*Problem requirements*:
Please transcribe exactly, and only, the lines of the data below between the line holding "own axes), relaxed" and the line holding "Sb substituting for", inclusive.

*Data provided*:
Relaxed structures: CdHgSSe

In strained CdHgSSe, one Hg atom in 7 was replaced by Al, Sb or Bi. All runs used one cell of 28 atoms, in which the atoms and the lattice normal to the strained plane relaxed.

CdHgSSe (R3m), under -3% of biaxial strain in the (0001) plane (on the ordered crystal's own axes), relaxed in PBEsol (VASP):
{"group": "R3m", "cell": {"a": 4.11, "c": 21.307}, "sites": [["Cd", "3a", 0, 0, 0.4947], ["Hg", "3a", 0, 0, 0.0009], ["S", "3a", 0, 0, 0.377], ["Se", "3a", 0, 0, 0.8774]]}

Al substituting for Hg in CdHgSSe (R3m), under -3% of biaxial strain in the (0001) plane (on the ordered crystal's own axes), 1 in 7, relaxed in PBEsol (VASP):
{"group": "R3", "cell": {"a": 10.874, "c": 21.179}, "sites": [["Al", "3a", 0, 0, 0.0045], ["Cd", "3a", 0, 0, 0.4938], ["Cd", "9b", 0.0478, 0.231, 0.1588], ["Cd", "9b", 0.1469, 0.7162, 0.4979], ["Hg", "9b", 0.0536, 0.2389, 0.6657], ["Hg", "9b", 0.1379, 0.7106, 0.0025], ["S", "3a", 0, 0, 0.3755], ["S", "9b", 0.0426, 0.2161, 0.0388], ["S", "9b", 0.1498, 0.719, 0.3794], ["Se", "3a", 0, 0, 0.8897], ["Se", "9b", 0.0411, 0.2376, 0.5415], ["Se", "9b", 0.1426, 0.7164, 0.8775]]}

Sb substituting for Hg in CdHgSSe (R3m), under -3% of biaxial strain in the (0001) plane (on the ordered crystal's own axes), 1 in 7, relaxed in PBEsol (VASP):
{"group": "R3", "cell": {"a": 10.874, "c": 21.832}, "sites": [["Cd", "3a", 0, 0, 0.4945], ["Cd", "9b", 0.0499, 0.237, 0.1691], ["Cd", "9b", 0.1446, 0.7171, 0.4876], ["Hg", "9b", 0.0527, 0.236, 0.6651], ["Hg", "9b", 0.1493, 0.7209, 0.9998], ["S", "3a", 0, 0, 0.3782], ["S", "9b", 0.0431, 0.2328, 0.0515], ["S", "9b", 0.1424, 0.7207, 0.3734], ["Sb", "3a", 0, 0, 0.0043], ["Se", "3a", 0, 0, 0.8656], ["Se", "9b", 0.0522, 0.2399, 0.5437], ["Se", "9b", 0.1378, 0.7189, 0.8789]]}

Bi substituting for Hg in CdHgSSe (R3m), under -3% of biaxial strain in the (0001) plane (on the ordered crystal's own axes), 1 in 7, relaxed in PBEsol (VASP):
{"group": "R3", "cell": {"a": 10.874, "c": 21.804}, "sites": [["Bi", "3a", 0, 0, 0.0021], ["Cd", "3a", 0, 0, 0.4942], ["Cd", "9b", 0.0497, 0.2383, 0.1666], ["Cd", "9b", 0.1418, 0.7173, 0.4898], ["Hg", "9b", 0.0501, 0.2343, 0.6657], ["Hg", "9b", 0.1459, 0.7141, 0.9992], ["S", "3a", 0, 0, 0.3783], ["S", "9b", 0.0475, 0.2444, 0.0498], ["S", "9b", 0.1424, 0.7178, 0.3753], ["Se", "3a", 0, 0, 0.8675], ["Se", "9b", 0.0504, 0.2384, 0.5445], ["Se", "9b", 0.1402, 0.7176, 0.8784]]}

*Task solution*:
CdHgSSe (R3m), under -3% of biaxial strain in the (0001) plane (on the ordered crystal's own axes), relaxed in PBEsol (VASP):
{"group": "R3m", "cell": {"a": 4.11, "c": 21.307}, "sites": [["Cd", "3a", 0, 0, 0.4947], ["Hg", "3a", 0, 0, 0.0009], ["S", "3a", 0, 0, 0.377], ["Se", "3a", 0, 0, 0.8774]]}

Al substituting for Hg in CdHgSSe (R3m), under -3% of biaxial strain in the (0001) plane (on the ordered crystal's own axes), 1 in 7, relaxed in PBEsol (VASP):
{"group": "R3", "cell": {"a": 10.874, "c": 21.179}, "sites": [["Al", "3a", 0, 0, 0.0045], ["Cd", "3a", 0, 0, 0.4938], ["Cd", "9b", 0.0478, 0.231, 0.1588], ["Cd", "9b", 0.1469, 0.7162, 0.4979], ["Hg", "9b", 0.0536, 0.2389, 0.6657], ["Hg", "9b", 0.1379, 0.7106, 0.0025], ["S", "3a", 0, 0, 0.3755], ["S", "9b", 0.0426, 0.2161, 0.0388], ["S", "9b", 0.1498, 0.719, 0.3794], ["Se", "3a", 0, 0, 0.8897], ["Se", "9b", 0.0411, 0.2376, 0.5415], ["Se", "9b", 0.1426, 0.7164, 0.8775]]}

Sb substituting for Hg in CdHgSSe (R3m), under -3% of biaxial strain in the (0001) plane (on the ordered crystal's own axes), 1 in 7, relaxed in PBEsol (VASP):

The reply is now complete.